ECONOMIC POLICY

The tenth issue of Economic Policy, jointly sponsored by CEPR, the Maison des Sciences de l'Homme and the Ecole des Hautes Etudes en Sciences Sociales, appeared in April. This is the second of two special issues of the journal devoted to 1992.

Damien Neven argues that the main beneficiaries of the internal market will be the Southern European countries, who will benefit both from a better exploitation of their comparative advantage in labour-intensive industries and from the gains in scale economies which have already been substantially exploited in Northern Europe.
Marco Pagano and Ailsa Roell compare the theoretical and practical merits of various market operations currently being introduced into European stock markets, and assess their implications for the relative competitiveness of European financial markets.

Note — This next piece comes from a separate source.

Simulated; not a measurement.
{"formula": "NaAlSe2", "space_group": "I4/mcm", "property": "lattice thermal conductivity", "of": {"temperature_K": 600}, "method": {"name": "the phonons' Boltzmann equation with three-phonon, four-phonon and isotope scattering, and wave-like tunnelling between branches, on forces from r²SCAN", "program": "The DFT code, phono3py 4.13 and FourPhonon 1.3, with our own scripts for the force constants", "known_error": "In our tests near 300 K, some in PBEsol, crystals that were too anharmonic for this method or had imaginary modes came out at 0.3 to 4 times the measured value."}, "notes": ["The crystal is taken as perfectly ordered, and any mixing of its elements on one kind of site, as in a solid solution, would usually lower the conductivity, and greatly if their masses differ widely.", "Wavevectors q are in the reciprocal axes of the conventional cell.", "The remaining notes are on the crystal's structure and ground state.", "A real form can lie above another if it is made at high pressure or temperature. DFT can also misrank two forms, as r²SCAN puts rutile above anatase, and hcp Co above bcc.", "The gap in r²SCAN is typically 20 to 30% too narrow, by our tests."], "caution": "Some of these results are doubtful; see the notes after them.", "structure": {"cell": {"a": 7.64, "c": 6.339}, "sites": [["Na", "4a", 0, 0, 0.25], ["Al", "4b", 0, 0.5, 0.25], ["Se", "8h", 0.1681, 0.6681, 0]], "relaxed_in": "r²SCAN", "starting_structure": "a calculated one from the Materials Project"}, "values": {"conductivity_W_per_m_K": null}, "ground_state": {"method": "r²SCAN", "program": "dft", "energy_above_hull_meV_per_atom": 24, "magnetic_order": "none"}, "notes_on_the_results": {"notes": ["The conductivity isn't settled, since at 600 K the calculated widths of its phonons are on average 28.1% of their frequencies, counting none as over 100%, and we trust this perturbation theory only up to 8%. Without four-phonon scattering, whose calculated rates are unsure once they are so high, the mean width would be 8.2%. The fitted force constants give no imaginary phonon.", "The solution itself came to 0.61 W/(m K), as a mean over directions. That and the figures below may be far off, and count as no values. In our tests, crystals that were too anharmonic mostly came out at 0.4 to 0.9 times their measured conductivities, but CuI at 4 times. The force constants were fitted to the forces in 90 randomly displaced supercells, with Born charges found by perturbation theory with r²SCAN.", "By direction, the solution came to 0.34 W/(m K) in the plane of a and b, and 1.16 along c.", "The heat capacity is 1.76 MJ/(m³ K). In displacements as large as classical thermal motion's, the cubic forces are 27% of the harmonic ones. The strongest bonds set that figure, which says little of a loosely held atom. Over all the modes, most of which carry little heat, the phonons' widths are on average 28.1% of their frequencies, and would be 8.2% without four-phonon scattering. Four-phonon collisions make 40% of the scattering of those that carry the heat.", "Half of the heat is carried by phonons below 108 cm⁻¹, and nine tenths below 386, in a spectrum that reaches 440 and whose widest gap runs from 213 to 292. Half is carried by free paths of over 1.2 nm, in modes that hold 5.3% of the heat capacity. Half is carried by phonons that are faster than 2.2 km/s, and half by those that live longer than 0.65 ps. These medians follow whichever modes still carry the heat, so more scattering can raise them. Those figures are of the mean over directions. In the worst one, half of the heat is carried by modes that hold 1.1% of the heat capacity, and the carriers' velocities have a median component that way of 1.3 km/s, and their lifetimes a median of 0.85 ps. In the best, those are 4.4%, 2.2 km/s and 0.58 ps.", "By frequency, in steps of 50 cm⁻¹ from zero, the shares of the heat are 39, 10, 16, 8, 1, 0, 4, 15 and 7%. By branch, counted from the lowest at each wavevector, the first 6 carry 9, 14, 19, 0, 1 and 1%, and the other 18 together 55%.", "These are the 8 modes with the largest shares of the heat on this mesh of 1,458 wavevectors, each with its number of equivalent wavevectors, its frequency, speed and lifetime, and their joint share: branch 3 at q = (1/9, 0, 1/9), ×8, 35 cm⁻¹, 5.1 km/s, 4.7 ps, 6.1%; branch 3 at q = (0, 0, 1/9), ×2, 33 cm⁻¹, 5.5 km/s, 11 ps, 5.5%; branch 3 at q = (1/9, 1/9, 1/9), ×8, 37 cm⁻¹, 4.5 km/s, 2.4 ps, 2.1%; branch 2 at q = (2/9, 1/9, 1/9), ×16, 33 cm⁻¹, 2.7 km/s, 2.7 ps, 1.4%; branch 2 at q = (1/9, 0, 0), ×4, 11 cm⁻¹, 2.2 km/s, 9.7 ps, 1.2%; branch 2 at q = (1/9, 1/9, 1/9), ×8, 26 cm⁻¹, 2.8 km/s, 3.4 ps, 1.1%; branch 3 at q = (1/9, 1/9, 0), ×4, 26 cm⁻¹, 3.6 km/s, 3.3 ps, 1.0%; branch 3 at q = (2/9, 1/9, 1/9), ×16, 44 cm⁻¹, 3.5 km/s, 0.96 ps, 0.8%. The modes nearest Γ also stand for the longer waves that the mesh misses, so their shares, and those of the lowest frequencies, depend on the mesh. The four-phonon rates are sampled at random, so the lifetime and share of a mode that is scattered mostly that way can be far off.", "It would be 88% higher without four-phonon scattering, the same with one isotope of each element, and 1% lower by relaxation times, which treat every collision as resisting the flow. The rise without four-phonon scattering is more than those collisions' share suggests, partly since it rests on modes with little other scattering, which are sampled coarsely. Tunnelling between modes gives 33% of it, or 0.20 W/(m K), which is left out of the shares of the heat above. Our own correction for the longest sound waves, which phono3py's mesh samples poorly, gives 6% of the conductivity. In grains of 100 nm, whose walls scatter every phonon, it is 0.58 W/(m K), or 95% as much. That includes 0.20 W/(m K) of tunnelling, which was calculated again with the walls' scattering added to the modes' widths. Of the heat in those grains, tunnelling aside, half is carried below 113 cm⁻¹ and nine tenths below 388, and the lowest three branches carry 39%. With tunnelling, the conductivity within such a grain is 0.33 W/(m K) along a, 0.33 along b and 1.10 along c. Tunnelling isn't calculated again for the mean values without four-phonon scattering and with one isotope of each element, but is held at 0.20 W/(m K).", "By the fitted force constants, the lowest optical mode at Γ is 63 cm⁻¹, moving the atoms mostly perpendicular to c, with 99% of its kinetic energy on Na; and the lowest mode of the waves that double the cell, at q = (1/2, 1/2, 0), is 40 cm⁻¹, moving the atoms mostly perpendicular to c, with 87% of its kinetic energy on Se and 13% on Al. A mode can be low because its atoms are heavy, so these shares needn't show which atom is held most loosely.", "At 600 K its phonons are strongly damped. Heat then also shifts their frequencies, which is left out, and can change the value by a third or more.", "A separate calculation of its harmonic spectrum, by frozen waves, found no imaginary mode at its own wavevectors.", "The remaining notes are on the crystal's structure and ground state.", "The crystal lies 24 meV per atom above another structure of this formula, one from our own calculations in space group I-42d."]}, "run_times": {"this_property": ["Drawing of randomly displaced supercells: 1 s on 4 vCPUs (AMD EPYC).", "r²SCAN single point, 34 runs: from 6 s (40 atoms, 9 k-points) to 24 s (24 atoms, 36 k-points) on 16 vCPUs, summing to 5.9 min.", "r²SCAN single point, 60 runs: from 10 s (24 atoms, 12 k-points) to 71 s (40 atoms, 9 k-points) on 4 vCPUs, summing to 27 min.", "r²SCAN DFPT permittivity and Born charges with their ground state (8 atoms, 45 k-points, further k-points of its own for the field's response): 24 s on 4 vCPUs (Intel Xeon Platinum 8375C).", "phono3py and FourPhonon, phonon Boltzmann transport with three-phonon scattering and randomly sampled four-phonon processes, after a fit of force constants to given forces (8 atoms, 1,458 three-phonon q-points): 3.5 min on 16 vCPUs (AMD EPYC).", "Together these used 4.3 vCPU-hours."]}}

Barry Eichengreen considers the case for European monetary union in the light of the US experience of fiscal federalism, which has no EC-wide counterpart yet, although its functions seem desirable for a monetary union. US experience also suggests that a currency union creates pressures for fiscal harmonization. There is still a potentially serious problem of depressed regions.
Julian Franks and Colin Mayer compare the levels of takeover activity in France, Germany and the UK. They assess both the effectiveness of a high level of takeover activity as a means of correcting managerial failure and the danger that it may reduce the commitment of owners to the long-term interests of their managers and employees.
Samuel Bentolila and Olivier Blanchard argue that the high levels of Spanish unemployment in recent years are attributable in part to `hysterisis' effects, whereby high unemployment led to changes in the labour market, and hence to higher equilibrium unemployment. They infer that policies designed to undo some of the endogenous changes in the labour market would both ease and hasten the reduction of unemployment to levels in line with the other EC member countries.